++++ Source text
Rights are not created by humans, but are “God given.” The United States Declaration of Independence affirms that “We hold these truths to be self evident, that all men are created equal, that they are endowed by their Creator with certain unalienable Rights” (U.S. 1776). The specific use of ‘men’ in the Declaration starts deteriorating Animal Rights from the start. Obviously, by using the word ‘men’ it is implied that these rights only apply to humans; otherwise a phrase like ‘creatures of the Earth’ would have been used. Next, the phrase says that “[rights] are endowed by their Creator.” Now, what Jefferson and America’s other forefathers were trying to do in this was find a power greater than the King of England at the time; “the only such authority ever set forth in human history was the Creator, the God of the Bible” (Rankin). So, in taking the ‘God of the Bible’ that American forefathers had in mind other conclusions about Animal Rights can be made. In the Bible, it says, “Let [man] rule over the fish of the sea and the birds of the air, over the livestock, over all the earth, and over all the creatures that move along the ground” (Gen. 1:26 New International Version). Not only did the ‘Creator’ in the Bible give mankind total dominion over animals, no where in the scripts does it mention any sort of rights for animal. So, it is clear that in our forefather’s faith and in their words that the glorious nation known as the United States is declared on, there is no place where animals have been deemed, or even considered, to have rights; rather it only says we are too be over them in status of ability, intelligence, and morals.
++++++++
## Actions to take:
**A)** Answer these questions from the animal rights passage:
(i) What year does the citation for the Declaration of Independence quotation give?
(ii) According to the quotation attributed to Rankin, what was the only authority greater than the King ever set forth in human history?
(iii) Which Bible version is cited for the Genesis 1:26 quotation?
**B)** Say whether each statement agrees with the animal rights passage, and quote the words that decide it:
(i) The passage holds that the Declaration's rights apply only to humans.
(ii) The passage says the Bible mentions certain rights for animals.
(iii) The passage says the forefathers were looking for a power greater than the King of England.
++++ Excerpted data
Calculated properties

Within DFT-r2SCAN, O-site Se (Se_O) (2-fold site) in trigonal Ba3CaGe2O8 in P-3m1 (1 in 16) (remark: doubtful: two programs disagree under PBEsol) is found to have a substitution energy of 3.0 eV.
C-site N (N_C) (next to 3 Nb and 2 Ta) in hexagonal ordered Ta0.5Nb0.5C in P-6m2 (1 in 16) was studied in PET-OMAD-S (machine-learned potential), where its substitution energy equals -1.5 eV.
Within rVV10, Sc substituting for Ta (next to 5 Se and 1 Te) in Ta2W2Se7Te in Pm (1 in 4) is found to have a substitution energy of -0.6 eV.
Within DFT-r2SCAN, Rh-site Co (Co_Rh) in tetragonal GeRh2Zn in P4/mmm (1 in 16) is found to have a substitution energy of 1.2 eV.
Zn-site Fe (Fe_Zn) (site 3 of 4) in orthorhombic SSe5Zn6 in Pmm2 (1 in 24) was studied in r2SCAN+rVV10 (remark: doubtful: it includes the strain energy of another functional's geometry), where its substitution energy equals 1.3 eV.
Within DFT (LDA), N substituting for C in V3AlC2 in P63/mmc (1 in 16) (remark: doubtful: it includes the strain energy of another functional's geometry) is found to have a substitution energy of -1.7 eV.
Within r2SCAN+SOC, Ag substituting for Pt in Hf5Co2Pt in Fmmm (1 in 4) (remark: doubtful: it includes the strain energy of another functional's geometry) is found to have a substitution energy of 2.5 eV.
Within DFT-r2SCAN, La-site Zr (Zr_La) in orthorhombic LaPt2Y in Amm2 (1 in 6) is found to have a substitution energy of 0.4 eV.
Within DFT-HSE06, Al-site Ga (Ga_Al) in rhombohedral AlFeMnMoV in R3m (1 in 7) is found to have a substitution energy of 0.5 eV.
Ni-site Fe (Fe_Ni) (site 2 of 7) in monoclinic Ge4Ni7Pd in Pm (1 in 14) was studied in PET-OMat-S (machine-learned potential), where its substitution energy equals 0.6 eV.
Within DFT-r2SCAN, Ag-site Zn (Zn_Ag) (site 2 of 2) in orthorhombic Ag3NbSe2Te2 in Cmm2 (1 in 12) is found to have a substitution energy of 0.0 eV.
C substituting for N (next to 2 In, 3 Sc and 1 Y) in Y3Sc2InN6 in Cm (1 in 12) was studied in DFT-PBEsol, where its substitution energy equals 3.6 eV.
Ga substituting for Cu in stannite Cu2CdGeSe4 in I-42m (1 in 8) was studied in DFT-HSE06 (remark: doubtful: it includes the strain energy of another functional's geometry), where its substitution energy equals 1.6 eV.
Within r2SCAN+D3(BJ), Sc-site Al (Al_Sc) (site 3 of 4) in orthorhombic N8Sc7Y in Pmmm (1 in 14) is found to have a substitution energy of 2.7 eV.
Within WC, S substituting for As (site 1 of 2) in Ga2Al2As3Sb in Cmm2 (1 in 12) (remark: doubtful: it includes the strain energy of another functional's geometry) is found to have a substitution energy of -0.1 eV.
Within DFT-HSE06, Pb-site Bi (Bi_Pb) (next to 1 Se and 5 Te) in triclinic ordered PbSe0.25Te0.75 in P-1 (1 in 16) (remark: doubtful: it includes the strain energy of another functional's geometry) is found to have a substitution energy of 1.2 eV.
++++++++
## Solutions by task:
**A)**
(i) 1776
(ii) The Creator, the God of the Bible
(iii) The New International Version

**B)**
(i) Yes: "it is implied that these rights only apply to humans"
(ii) No: "no where in the scripts does it mention any sort of rights for animal"
(iii) Yes: "find a power greater than the King of England at the time"